Justice Scalia concurred with the Court's judgment that Martinez failed to show that his Fifth Amendment rights were violated, but would not have remanded to the Ninth Circuit for further proceedings on the substantive due process issue. In Justice Scalia's view, the Fourteenth Amendment issue (upon which Justice Scalia agrees with his fellow Justices Martinez's claim hinges) should have been decided against Martinez by the Supreme Court and not on remand to the Ninth Circuit.
Justice Ginsburg joined the opinion of the Court, expressed in Part II of Justice Souter's opinion, that the case should be remanded to the Ninth Circuit for resolution of the claim under the Fourteenth Amendment substantive due process protections, but would have affirmed the Ninth Circuit's decision on the Fifth Amendment claim. Agreeing with Justice Kennedy that Chavez's interrogation of Martinez violated the Fifth Amendment from the moment of the compelled interrogation, regardless of whether Martinez's statements were later submitted as evidence in criminal proceedings, she cites as support a case where the Court found, on strikingly similar facts, that certain statements by a seriously wounded suspect were involuntary because they were made during interrogation while the suspect lay on his back in an intensive care unit with tubes and a breathing apparatus.

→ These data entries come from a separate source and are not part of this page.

Output of a DFT surrogate for real and hypothetical materials (not simulated directly)

amorphous W oxynitride with 46% N by ML-r2SCAN with HSE06's shift (remark: a learned potential made the glass; this method failed a lab check) -> predicted E_Tauc 2.91 eV
amorphous Ta₀.₅₁Nb₀.₄₆Ti₀.₀₃O₂.₄₈ by ML-r2SCAN with HSE06's shift (remark: a learned potential made the glass; this method failed a lab check) -> predicted E_Tauc 4.28 eV
a-SiBAlOxNy (Si:B:Al = 47:35:18, O:N = 73:27) by ML-r2SCAN with HSE06's shift (remark: a learned potential made the glass; this method failed a lab check) -> predicted E_Tauc 5.63 eV
a-Zr0.64Al0.19Hf0.17O1.905 by ML-r2SCAN with HSE06's shift (remark: a learned potential made the glass; this method failed a lab check) -> predicted E_Tauc 5.22 eV
amorphous Al81Zr19 oxynitride with 22% N by ML-r2SCAN with HSE06's shift (remark: a learned potential made the glass; this method failed a lab check) -> predicted E_Tauc 4.32 eV
a-Al0.54Bi0.24Ta0.22O1.72 by ML-r2SCAN with HSE06's shift (remark: a learned potential made the glass; this method failed a lab check) -> predicted E_Tauc 4.29 eV
amorphous Hf60Ti25Al15 oxynitride with 6% N by ML-r2SCAN with HSE06's shift (remark: a learned potential made the glass; this method failed a lab check) -> predicted E_Tauc 3.93 eV
amorphous Hf91Nb9 oxide by ML-r2SCAN with HSE06's shift (remark: a learned potential made the glass; this method failed a lab check) -> predicted E_Tauc 4.54 eV
a-HfLaOxNy (Hf:La = 71:29, O:N = 53:47) by ML-r2SCAN with HSE06's shift (remark: a learned potential made the glass; this method failed a lab check) -> predicted E_Tauc 3.23 eV
a-Ge42Se29Te29 by ML-r2SCAN with HSE06's shift (remark: a learned potential made the glass; this method failed a lab check) -> predicted E_Tauc 0.66 eV
a-Ba51Se28Te21 by ML-r2SCAN with HSE06's shift (remark: a learned potential made the glass; this method failed a lab check) -> predicted E_Tauc 2.38 eV
amorphous Si93Mg7 oxynitride with 43% N by ML-r2SCAN with HSE06's shift (remark: a learned potential made the glass; this method failed a lab check) -> predicted E_Tauc 5.25 eV
amorphous Hf46Mo26La23Al5 oxynitride with 50% N by ML-r2SCAN with HSE06's shift (remark: a learned potential made the glass; this method failed a lab check) -> predicted E_Tauc 3.08 eV
a-Ca0.89Sr0.11O by ML-r2SCAN with HSE06's shift (remark: a learned potential made the glass; this method failed a lab check) -> predicted E_Tauc 4.18 eV
a-AlBSiOxNy (Al:B:Si = 36:32:32, O:N = 75:25) by ML-r2SCAN with HSE06's shift (remark: a learned potential made the glass; this method failed a lab check) -> predicted E_Tauc 5.59 eV
amorphous Al61B27C12 oxide by ML-r2SCAN with HSE06's shift (remark: a learned potential made the glass; this method failed a lab check) -> predicted E_Tauc 6.21 eV
a-B0.51Si0.37Ca0.12O1.625 by ML-r2SCAN with HSE06's shift (remark: a learned potential made the glass; this method failed a lab check) -> predicted E_Tauc 7.31 eV
a-Hf0.79Zr0.14Si0.07O2 by ML-r2SCAN with HSE06's shift (remark: a learned potential made the glass; this method failed a lab check) -> predicted E_Tauc 5.41 eV
a-As14S29Sb21Te36 by ML-r2SCAN with HSE06's shift (remark: a learned potential made the glass; this method failed a lab check) -> predicted E_Tauc 0.88 eV
a-Ba25Mg23Se52 by ML-r2SCAN with HSE06's shift (remark: a learned potential made the glass; this method failed a lab check) -> predicted E_Tauc 2.86 eV
a-Ga0.58Zr0.21Ti0.16Zn0.05O1.66 by ML-r2SCAN with HSE06's shift (remark: a learned potential made the glass; this method failed a lab check) -> predicted E_Tauc 4.37 eV
a-Si0.52Li0.23Ti0.22Bi0.03O1.64 by ML-r2SCAN with HSE06's shift (remark: a learned potential made the glass; this method failed a lab check) -> predicted E_Tauc 4.60 eV
a-BaSiMgOx (Ba:Si:Mg = 47:41:12) by ML-r2SCAN with HSE06's shift (remark: a learned potential made the glass; this method failed a lab check) -> predicted E_Tauc 5.63 eV
a-AlSiOxNy (Al:Si = 53:47, O:N = 73:27) by ML-r2SCAN with HSE06's shift (remark: a learned potential made the glass; this method failed a lab check) -> predicted E_Tauc 5.41 eV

In Justice Ginsburg's view, the compelled interrogation in this case gave rise to a claim under §1983 because it is "a clear instance of the kind of compulsion no reasonable officer would have thought constitutionally permissible."
Implications
The split opinions of the Court raise a number of issues regarding the fate and rights of the hundreds of people reportedly detained and questioned, but not charged in connection with the government's anti-terrorist efforts. The federal government's war against terrorism has brought a new urgency to the questions raised by the Chavez case.